Smith, Al


1934 TLS by the former New York governor and 1928 Democratic presidential candidate (1st Catholic nominee), to a Chicago liberal socialite


Autograph ID: 5853
Condition: Very good, 2 mail folds
Description: “(1873-1944) NY politician, 3-time elected governor 1919-20 & 1923-28. He was the foremost urban leader of the efficiency-oriented Progressive Movement and was noted for achieving a wide range of reforms as governor. He was also linked to the notorious Tammany Hall machine that controlled Manhattan politics and was a strong opponent of prohibition. 1st Catholic to run for US President as 1928 Democratic Party nominee, trounced by Herbert Hoover owing to his unpopularity among certain segments including Southern Baptists and German Lutherans, who believed the Catholic Church and the Pope would dictate his policies. He sought the 1932 nomination but lost to his former ally and successor as Governor, Franklin D. Roosevelt. After the 1928 election, Smith became president of Empire State, Inc., the corporation which built and operated the Empire State Building. He became an increasingly vocal opponent of Roosevelt’s New Deal, joining the American Liberty League and supporting Republican presidential candidates Alf Landon in 1936 and Wendell Willkie in the 1940 election.

TLS on 11 x 8 3/4 letterhead as Chairman, Empire State, Inc., New York, September 18 1934, to Miss Narcissa Swift, Chicago, a friend. Smith recounts the pressure he was under in the summer and states that he has no time to write an article for “Polity”, as all over the country “…men who supported me in 1928 and friends who have met me since are asking me to write articles”. He has even not been able to complete a book contracted with Harper’s 2-1/2 years earlier. Smith has read with interest her parents’ experience in Germany and encloses (not present) a pamphlet on the Liberty League. With envelope.

NARCISSA SWIFT KING (1910-1998) Chicago socialite, great-granddaughter of Gustavus F. Swift, founder of the Swift meat packing company.

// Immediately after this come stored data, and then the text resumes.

A fitted model's guesses for possibly hypothetical materials:

When Al2SiO5 in P21/c is calculated with ML-r2SCAN meta-GGA, the conduction-band Fröhlich electron–phonon coupling constant is 1.70.

When Zr3TiO8 in I-42m is calculated with ML-r2SCAN meta-GGA, the conduction-band Fröhlich electron–phonon coupling constant is 4.1.

When CaSm2Bi2O7 in I4/mmm is calculated with ML-r2SCAN meta-GGA, the conduction-band Fröhlich electron–phonon coupling constant is 2.32.

We ran ML-r2SCAN meta-GGA on B3N3H2 in P21/m and found that its conduction-band Fröhlich electron–phonon coupling constant is 1.13.

When ZnSO3 in Pnma is calculated with ML-r2SCAN meta-GGA, the conduction-band Fröhlich electron–phonon coupling constant is 3.53.

When CdGa2O2S2 in C2 is calculated with ML-r2SCAN meta-GGA, the conduction-band Fröhlich electron–phonon coupling constant is 0.93.

When Ca3MgGe2O8 in P21/c is calculated with ML-r2SCAN meta-GGA, the conduction-band Fröhlich electron–phonon coupling constant is 2.47.

We ran ML-r2SCAN+rVV10 and r2SCAN on NaGaCl4 in P212121 and found that its conduction-band Fröhlich electron–phonon coupling constant is 3.7.

When SrSb2O4 in C2 is calculated with ML-r2SCAN+rVV10 and r2SCAN, the conduction-band Fröhlich electron–phonon coupling constant is 3.8.

When RbY(SO3)Cl2 in P-1 is calculated with ML-r2SCAN meta-GGA, the conduction-band Fröhlich electron–phonon coupling constant is 12.4.

When TlSmCr2O8 in Pmmm is calculated with ML-r2SCAN meta-GGA, the conduction-band Fröhlich electron–phonon coupling constant is 5.6.

We ran ML-r2SCAN+rVV10 and r2SCAN on Mg4Te8As7PSe8 in P42/m and found that its conduction-band Fröhlich electron–phonon coupling constant is 0.42.

When ZnSO4 in P3 is calculated with ML-r2SCAN meta-GGA, the conduction-band Fröhlich electron–phonon coupling constant is 2.92.

When LiZnSb in P63mc is calculated with ML-r2SCAN meta-GGA, the conduction-band Fröhlich electron–phonon coupling constant is 0.38.

We ran ML-r2SCAN meta-GGA on BaCaPF in P4/nmm and found that its conduction-band Fröhlich electron–phonon coupling constant is 2.29.

We ran ML-r2SCAN meta-GGA on V2In4Fe2C6O23 in P63/m and found that its conduction-band Fröhlich electron–phonon coupling constant is 7.0.

We ran ML-r2SCAN+U+rVV10 and r2SCAN+U on MgSe2 in P-3m1 and found that its conduction-band Fröhlich electron–phonon coupling constant is 0.62.

We ran ML-r2SCAN meta-GGA on C7HN in Pnma and found that its conduction-band Fröhlich electron–phonon coupling constant is 0.41.

We ran ML-r2SCAN+rVV10 and r2SCAN on Ga7AlP8 in F-43m and found that its conduction-band Fröhlich electron–phonon coupling constant is 0.196.

When Pr3Si2O7I3 in P21 is calculated with ML-r2SCAN meta-GGA, the conduction-band Fröhlich electron–phonon coupling constant is 5.1.

When Na5NBr2 in Immm is calculated with ML-r2SCAN meta-GGA, the conduction-band Fröhlich electron–phonon coupling constant is 2.29.

When Na3In2SbAs2 in I-42d is calculated with ML-r2SCAN+rVV10 and r2SCAN, the conduction-band Fröhlich electron–phonon coupling constant is 0.235.

We ran ML-r2SCAN meta-GGA on GeB4O7 in P2/c and found that its conduction-band Fröhlich electron–phonon coupling constant is 3.01.

When RbSbO3 in R-3 is calculated with ML-r2SCAN meta-GGA, the conduction-band Fröhlich electron–phonon coupling constant is 2.23.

In her early 20s, she lived on Chicago’s Gold Coast and was briefly editor of “Polity”, a liberal magazine, becoming interested in politics while working on Fiorello LaGuardia’s New York City mayoral campaign. In 1941, she married Clinton King, son of a prominent Ft. Worth, Texas candy manufacturer. He became an internationally known painter, settled with his bride in Chicago, and the two became a high-powered socialite couple. In the 1960s, Mrs. King used her status to attract some of Chicago’s most prominent women to the cause of civil rights. In 1964, she helped found, and was 1st chairwoman of, the Chicago Urban League’s woman’s board, an integrated group of about 60 women who advocated civil rights. It was the first such board in the US to gather African-American and white women together for such a cause. She was one of a handful of Chicago-area women to go to Selma, Ala., in 1965 to feed demonstrators helping Dr. King make his historic Selma-Montgomery voting rights march. She also raised money for the movement in Chicago by hosting galas for the city’s elite. After her husband died in 1979, she moved to Santa Fe and became active in its arts scene.”